● What to work on
If a line in the listing below includes the string "SevenNet", pull it out.

● Data records
+ + + +

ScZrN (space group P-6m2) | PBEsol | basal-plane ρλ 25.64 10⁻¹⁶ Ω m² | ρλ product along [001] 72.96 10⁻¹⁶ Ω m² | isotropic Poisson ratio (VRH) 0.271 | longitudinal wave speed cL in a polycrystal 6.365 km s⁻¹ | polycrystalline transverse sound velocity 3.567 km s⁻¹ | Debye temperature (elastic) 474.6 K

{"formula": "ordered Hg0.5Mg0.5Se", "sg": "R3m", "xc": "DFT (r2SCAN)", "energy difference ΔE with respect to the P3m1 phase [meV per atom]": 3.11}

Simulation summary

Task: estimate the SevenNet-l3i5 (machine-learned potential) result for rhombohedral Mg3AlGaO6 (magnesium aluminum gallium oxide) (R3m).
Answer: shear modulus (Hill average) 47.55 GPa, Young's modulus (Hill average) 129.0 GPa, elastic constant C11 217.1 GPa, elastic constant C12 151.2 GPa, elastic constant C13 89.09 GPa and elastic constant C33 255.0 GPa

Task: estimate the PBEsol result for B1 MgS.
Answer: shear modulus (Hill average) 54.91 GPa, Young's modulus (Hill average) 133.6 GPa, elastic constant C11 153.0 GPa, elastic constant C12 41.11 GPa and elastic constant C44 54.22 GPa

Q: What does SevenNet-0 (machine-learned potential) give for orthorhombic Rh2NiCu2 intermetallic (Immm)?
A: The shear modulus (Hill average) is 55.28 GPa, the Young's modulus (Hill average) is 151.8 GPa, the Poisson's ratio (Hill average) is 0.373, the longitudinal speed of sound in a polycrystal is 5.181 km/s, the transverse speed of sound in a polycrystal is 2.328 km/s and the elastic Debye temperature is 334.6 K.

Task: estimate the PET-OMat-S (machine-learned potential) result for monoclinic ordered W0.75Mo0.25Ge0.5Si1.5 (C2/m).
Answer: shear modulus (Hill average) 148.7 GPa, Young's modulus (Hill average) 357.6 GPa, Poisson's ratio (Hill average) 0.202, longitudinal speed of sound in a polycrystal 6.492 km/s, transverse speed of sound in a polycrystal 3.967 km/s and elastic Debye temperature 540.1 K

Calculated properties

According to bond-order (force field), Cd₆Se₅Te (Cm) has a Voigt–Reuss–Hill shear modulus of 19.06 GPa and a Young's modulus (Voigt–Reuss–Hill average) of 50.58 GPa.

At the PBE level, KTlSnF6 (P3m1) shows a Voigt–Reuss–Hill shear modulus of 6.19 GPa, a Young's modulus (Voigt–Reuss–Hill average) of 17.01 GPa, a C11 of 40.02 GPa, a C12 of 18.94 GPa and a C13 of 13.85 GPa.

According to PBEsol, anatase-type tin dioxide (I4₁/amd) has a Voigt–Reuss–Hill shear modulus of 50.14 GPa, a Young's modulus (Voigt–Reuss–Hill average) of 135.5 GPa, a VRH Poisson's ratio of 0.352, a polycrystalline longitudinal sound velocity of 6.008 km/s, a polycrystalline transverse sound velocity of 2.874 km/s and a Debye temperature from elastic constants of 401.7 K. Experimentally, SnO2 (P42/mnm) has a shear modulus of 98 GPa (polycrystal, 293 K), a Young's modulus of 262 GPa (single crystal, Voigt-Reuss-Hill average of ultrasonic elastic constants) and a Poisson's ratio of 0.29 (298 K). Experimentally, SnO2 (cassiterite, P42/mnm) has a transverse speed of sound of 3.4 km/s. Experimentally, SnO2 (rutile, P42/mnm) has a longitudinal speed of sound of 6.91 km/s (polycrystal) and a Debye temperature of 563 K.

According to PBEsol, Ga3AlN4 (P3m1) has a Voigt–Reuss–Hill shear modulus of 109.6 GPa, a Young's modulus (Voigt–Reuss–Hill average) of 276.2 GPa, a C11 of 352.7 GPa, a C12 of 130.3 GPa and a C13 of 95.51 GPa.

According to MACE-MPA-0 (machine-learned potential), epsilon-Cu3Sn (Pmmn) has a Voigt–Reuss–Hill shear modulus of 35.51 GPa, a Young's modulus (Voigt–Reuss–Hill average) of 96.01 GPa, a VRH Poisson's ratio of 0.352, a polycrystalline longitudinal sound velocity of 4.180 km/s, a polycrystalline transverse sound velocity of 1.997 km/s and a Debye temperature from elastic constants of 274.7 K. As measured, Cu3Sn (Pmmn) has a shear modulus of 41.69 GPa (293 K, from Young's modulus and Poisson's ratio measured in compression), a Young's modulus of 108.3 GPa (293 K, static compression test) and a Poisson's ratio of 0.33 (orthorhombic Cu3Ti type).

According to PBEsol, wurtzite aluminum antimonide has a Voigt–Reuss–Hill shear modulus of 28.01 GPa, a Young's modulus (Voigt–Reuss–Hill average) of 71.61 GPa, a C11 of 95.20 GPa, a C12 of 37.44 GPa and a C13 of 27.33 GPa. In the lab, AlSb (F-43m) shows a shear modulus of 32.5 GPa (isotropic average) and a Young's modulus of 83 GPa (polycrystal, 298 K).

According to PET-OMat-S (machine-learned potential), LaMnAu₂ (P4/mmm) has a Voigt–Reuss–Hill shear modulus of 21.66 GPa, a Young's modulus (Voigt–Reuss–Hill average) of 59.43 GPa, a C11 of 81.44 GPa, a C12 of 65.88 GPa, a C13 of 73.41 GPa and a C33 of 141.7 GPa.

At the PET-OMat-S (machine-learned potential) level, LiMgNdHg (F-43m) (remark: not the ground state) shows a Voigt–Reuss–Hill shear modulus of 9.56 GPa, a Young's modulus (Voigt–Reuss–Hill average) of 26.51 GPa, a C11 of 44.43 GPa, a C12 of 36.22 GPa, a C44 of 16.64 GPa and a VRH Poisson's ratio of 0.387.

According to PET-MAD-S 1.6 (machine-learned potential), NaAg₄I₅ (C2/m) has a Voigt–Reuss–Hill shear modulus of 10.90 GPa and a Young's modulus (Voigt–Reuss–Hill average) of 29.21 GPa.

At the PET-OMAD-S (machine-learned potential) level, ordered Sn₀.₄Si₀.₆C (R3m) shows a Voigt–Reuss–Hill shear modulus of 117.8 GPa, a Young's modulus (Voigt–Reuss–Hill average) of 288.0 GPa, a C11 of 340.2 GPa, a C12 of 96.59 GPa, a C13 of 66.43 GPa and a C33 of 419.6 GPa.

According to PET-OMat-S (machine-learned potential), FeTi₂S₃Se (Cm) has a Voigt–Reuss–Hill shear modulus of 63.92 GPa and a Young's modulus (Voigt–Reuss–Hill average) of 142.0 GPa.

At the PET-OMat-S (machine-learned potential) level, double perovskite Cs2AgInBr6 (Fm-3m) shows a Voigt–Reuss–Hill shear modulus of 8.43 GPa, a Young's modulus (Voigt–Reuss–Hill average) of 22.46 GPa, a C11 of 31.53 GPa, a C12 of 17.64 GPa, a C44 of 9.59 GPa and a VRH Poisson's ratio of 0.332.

+ + + +

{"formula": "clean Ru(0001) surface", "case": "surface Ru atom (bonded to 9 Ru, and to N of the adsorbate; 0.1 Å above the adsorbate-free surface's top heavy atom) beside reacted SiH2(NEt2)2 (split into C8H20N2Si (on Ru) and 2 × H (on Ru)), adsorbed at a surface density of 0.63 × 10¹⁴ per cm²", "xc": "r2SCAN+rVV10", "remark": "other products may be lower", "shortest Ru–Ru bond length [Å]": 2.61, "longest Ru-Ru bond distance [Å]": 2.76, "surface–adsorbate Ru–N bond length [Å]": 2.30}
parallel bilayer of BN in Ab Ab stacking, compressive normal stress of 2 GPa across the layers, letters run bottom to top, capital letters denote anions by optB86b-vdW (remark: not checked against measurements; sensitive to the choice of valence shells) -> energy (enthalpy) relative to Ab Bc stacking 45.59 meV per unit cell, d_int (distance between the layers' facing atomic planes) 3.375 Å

+ + + +

● Solution for this exercise
Task: estimate the SevenNet-l3i5 (machine-learned potential) result for rhombohedral Mg3AlGaO6 (magnesium aluminum gallium oxide) (R3m).
Q: What does SevenNet-0 (machine-learned potential) give for orthorhombic Rh2NiCu2 intermetallic (Immm)?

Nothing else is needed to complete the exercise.